Finance ministers signalled a truce in their trade quarrel with Donald Trump’s administration as his Treasury Secretary said the Group of Seven is starting to understand where he’s coming from.
Steven Mnuchin’s third encounter with the international community, at a meeting of finance chiefs in Italy, deepened ties even as his government’s “America First” policy continues to challenge the global economic consensus. A statement in Bari mirrored watered-down trade language from the Group of 20 two months ago, but ministers afterwards suggested an increasingly pragmatic tone to the talks after a stilted start.
“Of course we recognise that there are different starting points, different views in different countries,” the chair of the talks, Italian Finance Minister Pier Carlo Padoan, told Bloomberg Television, adding that “this is not an obstacle to reaching a common perspective.” Earlier, he told reporters that “the relationship with Mnuchin improves every time we see each other.”
As with his previous outings in Germany and Washington, Mnuchin is fronting up an economic agenda that leaves some in the international community baffled and frustrated. At both those G-20 gatherings, he refused to sign up to a longstanding explicit shunning of protectionism. While holding firm on that despite attempts to persuade him to give ground, Mnuchin said his colleagues were gaining a better understanding of what President Trump’s policies mean for the US and the rest of the world.

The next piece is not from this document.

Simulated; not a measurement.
{"formula": "Cs2TlGeCl5", "space_group": "Cmc2_1", "property": "orbital make-up of the electronic states", "method": {"name": "r²SCAN+rVV10, with Löwdin's projections of the states", "program": "our DFT code", "known_error": "In our tests on 61 crystals, our DFT code and VASP agreed within 0.05 eV on a centre and 1 point on a share nine times in ten, but another choice of orbitals often changes a share by 10 to 60% of itself, and typically moves a centre by 0.1 eV, or by 0.3 for an early metal's d and 0.7 for a metal's p."}, "notes": ["Our DFT code projects the states on free atoms' orbitals, made orthogonal by Löwdin's method, and our own script averages over energy, so counts and shares are approximate.", "A shell's centre is the mean energy of the middle 80% of its filled states, over all its element's atoms, and its marks are the means around their 10% and 90% points. Its count includes its share of the bonds, so a formally empty shell has one too.", "Energies are from the valence-band top, and states are counted down to −17 eV. A shell may have gaps between its marks, so its centre is a mean and needn't be a level. Weight in a distant band can pull a mark far out, and the centre too.", "The shares of the highest filled and the lowest empty state are means over any states that are degenerate with them. Those within 0.3 eV can differ, since a flatter band nearby can outweigh that state.", "The rest of the states lies in shells that aren't named, such as most elements' outer s, or in no orbital, as between the atoms. Most metals' empty p shells aren't projected on, so their neighbours' counts and shares take in part of that weight.", "The empty d shell of Cs isn't projected on, so the other atoms' shares take in part of that weight.", "These states are calculated without spin–orbit coupling, which would split Cs 5p and Tl 6p.", "The remaining notes are on the crystal's structure and ground state.", "Without spin–orbit coupling, the gap in r²SCAN+rVV10 of a halide of Tl or Pb is typically about 10% too narrow."], "structure": {"cell": {"a": 5.227, "b": 18.144, "c": 12.363}, "sites": [["Cs", "4a", 0, 0.1023, 0], ["Cs", "4a", 0, 0.1455, 0.3627], ["Tl", "4a", 0, 0.2114, 0.6657], ["Ge", "4a", 0, 0.4643, 0.2403], ["Cl", "4a", 0, 0.0297, 0.7274], ["Cl", "4a", 0, 0.2883, 0.0248], ["Cl", "4a", 0, 0.3401, 0.322], ["Cl", "4a", 0, 0.3745, 0.6779], ["Cl", "4a", 0, 0.4846, 0.9136]], "relaxed_in": "r²SCAN+rVV10", "starting_structure": "a calculated one from the Alexandria database"}, "values": {"filled_shells": {"Cs 5p": {"electrons_per_atom": 6.0, "centre_eV": -7.29, "lower_mark_eV": -7.5, "upper_mark_eV": -6.9}, "Tl 6s": {"electrons_per_atom": 1.9, "centre_eV": -3.85, "lower_mark_eV": -4.9, "upper_mark_eV": -0.8}, "Tl 6p": {"electrons_per_atom": 0.8, "centre_eV": null, "lower_mark_eV": null, "upper_mark_eV": -1.5}, "Ge 4s": {"electrons_per_atom": 1.9, "centre_eV": -6.01, "lower_mark_eV": -10.5, "upper_mark_eV": -0.6}, "Ge 4p": {"electrons_per_atom": 1.6, "centre_eV": null, "lower_mark_eV": null, "upper_mark_eV": -1.4}, "Cl 3p": {"electrons_per_atom": 5.5, "centre_eV": -2.38, "lower_mark_eV": -4.5, "upper_mark_eV": -1.3}}, "shares_within_0.3_eV_of_the_valence_band_top_percent": {"Cl 3p": 57, "Ge 4s": 28, "Ge 4p": 9, "Tl 6s": 4, "Tl 6p": 1, "the rest": 2}, "shares_within_0.3_eV_of_the_conduction_band_bottom_percent": {"Ge 4p": 74, "Cl 3p": 7, "Tl 6p": 4, "the rest": 15}, "shares_of_the_highest_filled_state_percent": {"Cl 3p": 57, "Ge 4s": 30, "Ge 4p": 9, "Tl 6s": 2, "Tl 6p": 1, "the rest": 1}, "shares_of_the_lowest_empty_state_percent": {"Ge 4p": 74, "Cl 3p": 5, "Tl 6p": 3, "the rest": 17}}, "ground_state": {"method": "r²SCAN+rVV10", "program": "our DFT code", "energy_above_hull_meV_per_atom": 40, "magnetic_order": "none"}, "notes_on_the_results": {"notes": ["Part of Tl 6p lies far down, among the s bands, which pull its lower mark down to −14.5 eV, and can pull its centre too, which comes out at −4.74 eV, so neither is given as a value.", "Part of Ge 4p lies far down, among the s bands, which pull its lower mark down to −15.2 eV, and can pull its centre too, which comes out at −5.13 eV, so neither is given as a value.", "The highest energy at which Cs 5p holds most of the states is −7.10 eV, with no empty range between that and the next filled states."]}, "run_times": {"this_property": ["Our DFT code, r²SCAN+rVV10 single point with density of states (18 atoms, 75 k-points, 605-point k-mesh for the density of states): 2.6 min on 16 vCPUs (Intel Xeon)."]}}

“People are much more comfortable today now that they’ve had the opportunity to spend time with me and listen to the president and listen to the economic message on what the economic agenda is, and that’s about creating growth in the US,” he told reporters after the meeting. “We don’t want to be protectionist but we reserve our right to be protectionist to the extent that we believe trade is not free and fair.”
The final statement from the Bari meeting included a reference to “working to strengthen the contribution of trade to our economies,” a word-for-word reproduction from March’s G-20 in Baden-Baden, Germany. Mnuchin’s brand of diplomacy had already showed signs of evolution between that meeting and one in Washington a month later, with his position that trade be “fair” rather than “free” crystallising into a call for “reciprocal free trade.” “When he came to Baden-Baden, his comments were tentative — probably because it was his first international meeting and it was soon after he started,” Japan’s Finance Minister Taro Aso told reporters. “This time, his comments were very timely and he explained his points well. Compared with a month or two months ago, the stiffness is gone.”
Mnuchin’s presence was overshadowed by a political firestorm in Washington after Trump fired FBI chief James Comey, whose agency was investigating links between the president’s 2016 election campaign and the Russian government.
The meeting also coincided with news of a significant foray by the Trump administration into global commerce. The secretary arrived in Bari saying he was “excited” about US trade policies after the announcement of a deal to boost exports of gas and beef to China, an agreement that was also noted by German Finance Minister Wolfgang Schaeuble. “The US administration is quite new and the cooperation is improving,” Schaeuble said. “The US has just concluded an agreement with China. I am quite confident that the development will continue, that the US administration will engage more strongly in this process.”
Even with the apparent thaw in relations, the US still stands apart from the rest of G7 on trade, climate change and other issues. That divergence augurs for potential disagreements when the nations’ leaders gather in Sicily later this month — an event which marks Trump’s first major international summit as US President.
“On some very important points, we see there is a desire for continuity, a desire to work with the G7 and G-20 partners,” French Finance Minister Michel Sapin said in a Bloomberg Television interview. “There are, however, some points on which the American administration doesn’t, at this point in time, feel comfortable expressing a sufficiently well thought-out opinion. These are points on which they continue to reflect.”